Skip site navigation (1)Skip section navigation (2)
Date:      Thu, 30 Mar 2023 04:13:45 GMT
From:      Kirk McKusick <mckusick@FreeBSD.org>
To:        src-committers@FreeBSD.org, dev-commits-src-all@FreeBSD.org, dev-commits-src-main@FreeBSD.org
Subject:   git: fe5e6e2cc5d6 - main - Improvement in UFS/FFS directory placement when doing mkdir(2).
Message-ID:  <202303300413.32U4DjOY060958@gitrepo.freebsd.org>

next in thread | raw e-mail | index | archive | help
The branch main has been updated by mckusick:

URL: https://cgit.FreeBSD.org/src/commit/?id=fe5e6e2cc5d6f2e4121eccdb3a8ceba646aef2c9

commit fe5e6e2cc5d6f2e4121eccdb3a8ceba646aef2c9
Author:     Kirk McKusick <mckusick@FreeBSD.org>
AuthorDate: 2023-03-30 04:09:39 +0000
Commit:     Kirk McKusick <mckusick@FreeBSD.org>
CommitDate: 2023-03-30 04:13:27 +0000

    Improvement in UFS/FFS directory placement when doing mkdir(2).

=======

**Activity 1**.
List the three mailing list addresses that appear in the "To:" line of the commit message on directory placement in UFS/FFS.
**Activity 2**.
For each of these statements, say whether it agrees with the commit message on directory placement in UFS/FFS, answering yes or no and quoting the words that decide it: (a) The branch that was updated is called main. (b) The CommitDate is earlier than the AuthorDate. (c) The improvement concerns directory placement when doing rmdir(2).

**Extracted data**.
=======

Relaxed structures: Ag

A uniaxial stress strained pure Ag along [1-100]. Positive strain is tensile. The atoms and the rest of the lattice relaxed, so that the only stress is the imposed one.

Ag (P63/mmc), -0.75% uniaxial strain along [1-100], relaxed in PBEsol (VASP):
{"group": "Cmcm", "cell": {"a": 2.881, "b": 4.937, "c": 9.35}, "sites": [["Ag", "4a", 0, 0, 0], ["Ag", "4c", 0, 0.3363, 0.75]]}

Ag (P63/mmc), +0.75% uniaxial strain along [1-100], relaxed in PBEsol (VASP):
{"group": "Cmcm", "cell": {"a": 2.862, "b": 5.011, "c": 9.318}, "sites": [["Ag", "4a", 0, 0, 0], ["Ag", "4c", 0, 0.3306, 0.25]]}

Ag (P63/mmc), +1.5% uniaxial strain along [1-100], relaxed in PBEsol (VASP):
{"group": "Cmcm", "cell": {"a": 2.853, "b": 5.049, "c": 9.303}, "sites": [["Ag", "4a", 0, 0, 0], ["Ag", "4c", 0, 0.3281, 0.25]]}

Ag (P63/mmc), +1.5% uniaxial strain along [1-100], other dimensions held, relaxed in PBEsol (VASP):
{"group": "Cmcm", "cell": {"a": 2.872, "b": 5.049, "c": 9.335}, "sites": [["Ag", "4a", 0, 0, 0], ["Ag", "4c", 0, 0.3297, 0.25]]}

Relaxed surfaces of CaB2C6 (Cmmm)

Miller indices refer to the conventional cell with roughly a = 5.2 Å, b = 9.0 Å, c = 4.5 Å. A slab's termination, or an adsorbate's site, needn't be the most stable one. Unless it was free, the lattice is the bulk crystal's, which may come from another functional.

A (001) slab (12 B, 36 C and 6 Ca atoms), relaxed in r2SCAN:
54
Lattice="5.1897 0 0 0.0523 8.9585 0 0 0 28.3822" pbc="T T F"
Ca 0 0 7.731
C 2.658 2.963 9.699
C 5.161 2.967 9.714
B 1.312 3.73 9.658
C 3.917 3.682 9.684
B 3.93 5.228 9.658
C 1.325 5.277 9.684
C 0.081 5.991 9.714
C 2.584 5.996 9.699
B 1.324 0.76 9.785
C 3.892 0.798 9.784
C 2.652 1.53 9.754
C 5.159 1.528 9.769
C 0.083 7.431 9.769
C 2.59 7.429 9.754
C 1.35 8.161 9.784
B 3.918 8.199 9.785
Ca 2.621 4.479 11.915
Ca 0 0 11.993
B 1.319 0.757 14.22
C 3.892 0.796 14.219
C 2.65 1.519 14.203
C 5.158 1.522 14.211
C 2.653 2.958 14.172
C 5.161 2.96 14.179
B 1.302 3.723 14.163
C 3.918 3.683 14.163
B 3.94 5.236 14.163
C 1.324 5.275 14.163
C 0.081 5.999 14.179
C 2.589 6.001 14.172
C 0.084 7.437 14.211
C 2.592 7.439 14.203
C 1.35 8.162 14.219
B 3.923 8.202 14.22
Ca 2.621 4.479 16.389
Ca 0 0 16.467
C 5.159 2.95 18.629
C 2.652 2.952 18.613
B 1.297 3.719 18.597
C 3.919 3.682 18.598
B 3.945 5.239 18.597
C 1.323 5.277 18.598
C 0.083 6.009 18.629
C 2.59 6.007 18.613
B 1.309 0.749 18.724
C 3.894 0.798 18.698
C 2.649 1.512 18.669
C 5.152 1.516 18.684
C 0.09 7.442 18.684
C 2.593 7.447 18.669
C 1.348 8.161 18.698
B 3.933 8.21 18.724
Ca 2.621 4.479 20.651

A (001) slab (6 B, 18 C and 3 Ca atoms), relaxed in r2SCAN with the first 9 atoms held:
27
Lattice="5.1635 0 0 2.5818 4.502 0 0 0 26.1552" pbc="T T F"
C 1.336 0.73 11.964
C 3.828 0.73 11.964
C 2.582 1.447 11.964
B 5.164 1.521 11.964
B 2.582 2.981 11.964
C 5.164 3.055 11.964
C 3.917 3.772 11.964
C 6.41 3.772 11.964
Ca 0 0 14.191
C 1.342 0.723 7.509
C 3.822 0.723 7.509
C 2.582 1.435 7.515
B 5.164 1.51 7.468
B 2.582 2.992 7.468
C 5.164 3.067 7.515
C 3.923 3.779 7.509
C 6.404 3.779 7.509
Ca 0 0 9.717
C 1.335 0.729 16.438
C 3.828 0.729 16.438
B 5.164 1.522 16.444
B 2.582 2.98 16.444
C 3.917 3.773 16.438
C 6.41 3.773 16.438
C 2.582 1.447 16.452
C 5.164 3.055 16.452
Ca 0 0 18.602

Relaxed structures: Sr2Pt3ZnSb4

In Sr2Pt3ZnSb4, every Zn atom was replaced by Li or Cd. Each began in the structure of Sr2Pt3ZnSb4, and the atoms and the lattice relaxed within its symmetry.

Sr2Pt3ZnSb4 (P-4m2), unstable to distortion according to a learned potential, relaxed in PBEsol:
{"group": "P-4m2", "cell": {"a": 4.618, "c": 10.83}, "sites": [["Pt", "1a", 0, 0, 0], ["Pt", "2g", 0, 0.5, 0.6261], ["Sb", "1c", 0.5, 0.5, 0.5], ["Sb", "1d", 0, 0, 0.5], ["Sb", "2g", 0, 0.5, 0.8676], ["Sr", "2g", 0, 0.5, 0.2458], ["Zn", "1b", 0.5, 0.5, 0]]}

Sr2Pt3ZnSb4 (P-4m2), unstable to distortion according to a learned potential, relaxed in r2SCAN+SOC:
{"group": "P-4m2", "cell": {"a": 4.657, "c": 10.852}, "sites": [["Pt", "1a", 0, 0, 0], ["Pt", "2g", 0, 0.5, 0.6239], ["Sb", "1c", 0.5, 0.5, 0.5], ["Sb", "1d", 0, 0, 0.5], ["Sb", "2g", 0, 0.5, 0.8669], ["Sr", "2g", 0, 0.5, 0.2465], ["Zn", "1b", 0.5, 0.5, 0]]}

Sr2Pt3LiSb4 (P-4m2), relaxed in PBEsol:
{"group": "P-4m2", "cell": {"a": 4.602, "c": 10.895}, "sites": [["Li", "1b", 0.5, 0.5, 0], ["Pt", "1a", 0, 0, 0], ["Pt", "2g", 0, 0.5, 0.6258], ["Sb", "1c", 0.5, 0.5, 0.5], ["Sb", "1d", 0, 0, 0.5], ["Sb", "2g", 0, 0.5, 0.8676], ["Sr", "2g", 0, 0.5, 0.2425]]}

Sr2Pt3LiSb4 (P-4m2), relaxed in r2SCAN+SOC:
{"group": "P-4m2", "cell": {"a": 4.65, "c": 10.884}, "sites": [["Li", "1b", 0.5, 0.5, 0], ["Pt", "1a", 0, 0, 0], ["Pt", "2g", 0, 0.5, 0.6233], ["Sb", "1c", 0.5, 0.5, 0.5], ["Sb", "1d", 0, 0, 0.5], ["Sb", "2g", 0, 0.5, 0.8674], ["Sr", "2g", 0, 0.5, 0.242]]}

Sr2Pt3CdSb4 (P-4m2), unstable to distortion according to a learned potential, relaxed in PBEsol:
{"group": "P-4m2", "cell": {"a": 4.648, "c": 10.998}, "sites": [["Cd", "1b", 0.5, 0.5, 0], ["Pt", "1a", 0, 0, 0], ["Pt", "2g", 0, 0.5, 0.6217], ["Sb", "1c", 0.5, 0.5, 0.5], ["Sb", "1d", 0, 0, 0.5], ["Sb", "2g", 0, 0.5, 0.859], ["Sr", "2g", 0, 0.5, 0.2522]]}

Sr2Pt3CdSb4 (P-4m2), unstable to distortion according to a learned potential, relaxed in r2SCAN+SOC:
{"group": "P-4m2", "cell": {"a": 4.687, "c": 11.042}, "sites": [["Cd", "1b", 0.5, 0.5, 0], ["Pt", "1a", 0, 0, 0], ["Pt", "2g", 0, 0.5, 0.6193], ["Sb", "1c", 0.5, 0.5, 0.5], ["Sb", "1d", 0, 0, 0.5], ["Sb", "2g", 0, 0.5, 0.8576], ["Sr", "2g", 0, 0.5, 0.2535]]}

Relaxed crystal structures

Cs2CuCl7 (I4/mmm), relaxed in r2SCAN+rVV10:
{"group": "I4/mmm", "cell": {"a": 7.42, "c": 10.332}, "sites": [["Cs", "4d", 0, 0.5, 0.25], ["Cu", "2a", 0, 0, 0], ["Cl", "8h", 0.2076, 0.2076, 0], ["Cl", "2b", 0, 0, 0.5], ["Cl", "4e", 0, 0, 0.2786]]}

Cs2CuHCl6 (I4/mmm), relaxed in r2SCAN+rVV10:
{"group": "I4/mmm", "cell": {"a": 7.413, "c": 9.508}, "sites": [["Cs", "4d", 0, 0.5, 0.25], ["Cu", "2a", 0, 0, 0], ["Cl", "8h", 0.2069, 0.2069, 0], ["H", "2b", 0, 0, 0.5], ["Cl", "4e", 0, 0, 0.3353]]}

Cs2CuHCl6 (I4/mmm), relaxed in r2SCANh:
{"group": "I4/mmm", "cell": {"a": 7.534, "c": 9.682}, "sites": [["Cs", "4d", 0, 0.5, 0.25], ["Cu", "2a", 0, 0, 0], ["Cl", "8h", 0.2029, 0.2029, 0], ["H", "2b", 0, 0, 0.5], ["Cl", "4e", 0, 0, 0.3387]]}

Rb2CuHCl6 (I4/mmm), relaxed in r2SCAN+rVV10:
{"group": "I4/mmm", "cell": {"a": 7.262, "c": 9.14}, "sites": [["Rb", "4d", 0, 0.5, 0.25], ["Cu", "2a", 0, 0, 0], ["Cl", "8h", 0.2114, 0.2114, 0], ["H", "2b", 0, 0, 0.5], ["Cl", "4e", 0, 0, 0.3291]]}

Cs2CuHCl6 (P42/mnm), relaxed in r2SCAN+rVV10:
{"group": "P4_2/mnm", "cell": {"a": 7.134, "c": 10.43}, "sites": [["Cs", "4d", 0, 0.5, 0.25], ["Cu", "2a", 0, 0, 0], ["H", "2b", 0, 0, 0.5], ["Cl", "4e", 0, 0, 0.2076], ["Cl", "4g", 0.2134, 0.7866, 0], ["Cl", "4f", 0.3437, 0.3437, 0]]}

Cs2CuHCl6 (C2/m), relaxed in r2SCAN+rVV10:
{"group": "C2/m", "cell": {"a": 11.618, "b": 6.803, "c": 6.804, "beta": 87.03}, "sites": [["Cs", "4i", 0.3604, 0, 0.6948], ["Cu", "2a", 0, 0, 0], ["H", "2c", 0, 0, 0.5], ["Cl", "4i", 0.1191, 0, 0.381], ["Cl", "8j", 0.889, 0.2299, 0.1303]]}
Relaxed crystal structures

NaCuCo2O4 (P-3m1), relaxed in r2SCAN+U:
{"group": "P-3m1", "cell": {"a": 2.86, "c": 10.81}, "sites": [["Cu", "1a", 0, 0, 0], ["Na", "1b", 0, 0, 0.5], ["O", "2c", 0, 0, 0.1697], ["Co", "2d", "1/3", "2/3", 0.2591], ["O", "2d", "2/3", "1/3", 0.3517]]}

CaCo2O4 (P2/m), relaxed in r2SCAN+U:
{"group": "P2/m", "cell": {"a": 4.821, "b": 2.927, "c": 5.513, "beta": 107.27}, "sites": [["Co", "1a", 0, 0, 0], ["Co", "1e", 0.5, 0.5, 0], ["Ca", "1f", 0, 0.5, 0.5], ["O", "2m", 0.7287, 0, 0.1922], ["O", "2n", 0.2259, 0.5, 0.1863]]}

Na2CoRhO4 (P-3m1), relaxed in r2SCAN+U:
{"group": "P-3m1", "cell": {"a": 2.984, "c": 10.508}, "sites": [["Co", "1a", 0, 0, 0], ["Rh", "1b", 0, 0, 0.5], ["Na", "2d", "2/3", "1/3", 0.244], ["O", "2d", "1/3", "2/3", 0.0912], ["O", "2d", "1/3", "2/3", 0.3947]]}

NaCoO2 (R3m), relaxed in r2SCAN+U:
{"group": "R3m", "cell": {"a": 2.864, "c": 15.917}, "sites": [["Co", "3a", 0, 0, 0], ["Na", "3a", 0, 0, 0.1698], ["O", "3a", 0, 0, 0.3965], ["O", "3a", 0, 0, 0.6038]]}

=======

**Answer area 1**.
- src-committers@FreeBSD.org
- dev-commits-src-all@FreeBSD.org
- dev-commits-src-main@FreeBSD.org

**Answer area 2**.
(a) Yes: "The branch main has been updated by mckusick".
(b) No: "AuthorDate: 2023-03-30 04:09:39 +0000" and "CommitDate: 2023-03-30 04:13:27 +0000".
(c) No: "Improvement in UFS/FFS directory placement when doing mkdir(2)."